Last night our Bible study small group from church met in our home. Paula and I appreciate this opportunity because as you may know, I am home bound due to secondary-progressive Multiple Sclerosis. As a matter of fact, the 9 other participants met in our bedroom so I could participate.
We started a series that our church is calling “grace-ism”. Our first lesson began with glorifying our Father in Heaven for His gift of undeserved, unmerited, and unearned grace. For giving to us what we do not deserve. We basked in the glory and goodness of God. We rejoiced in His enduring kindness and in His unchanging love for us. For giving to us what we do not deserve. Grace in full measure. For His grace that reigns unto and throughout all eternity.
The primary goal and thrust of this series is to grow in our practical knowledge of the grace of God as it relates to relationships. Grace that will transform the way we live and Christ-centered grace that reaches out to others. A study to develop within each of us a heart attitude that is so Christ-centered it will display and exalt His amazing grace.
I thought on this great truth of grace and discussed it with my wife. Does the Bible teach us to be grace givers? If so, which verse? God may take you to another verse that answers this question better but this one came to my mind.
John 13:34-35 says, “A new commandment I give unto you, That you love one another; as I have loved you, that you also love one another. By this shall all men know that you are my disciples, if you have love one to another.”
How did God love us? Did He set before us a divine-to-do list that required completion before He would pour His love upon us? You know the answer, right?
“But God commendeth his love toward us, in that, while we were yet sinners, Christ died for us” (Romans 5:8).

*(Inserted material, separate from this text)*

PET-OMat-S (machine-learned potential) gives intermetallic Fe$_3$Co$_2$Pd (space group P4/mmm, no. 123) a minimum optical phonon frequency ω$_{min}$ at the Γ point (imaginary modes negative) of 91.07 cm⁻¹.

BLYP predicts that rock-salt ScS (space group Fm-3m) (+1.5% biaxial strain in the (110) plane, other dimensions held) has a minimum optical phonon frequency ω$_{min}$ at the Γ point (imaginary modes negative) of 240.2 cm⁻¹.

Grace is all over this. God’s amazing grace is connected to and demonstrated by His amazing love. Apart from God’s full measure of grace and apart from His undeserved love, we all know full well what we would be—condemned, rejected, and judged. But instead we are forgiven, accepted, and justified!
How did Jesus love us? Think about this. Think about how Jesus knows all about us and yet loves us. That’s grace, beloved. Giving to us what we do not deserve and cannot earn. Now, Jesus commands us to love one another as He has loved us. Do you suppose when we love one another as He has loved us we will give grace to each other? He did!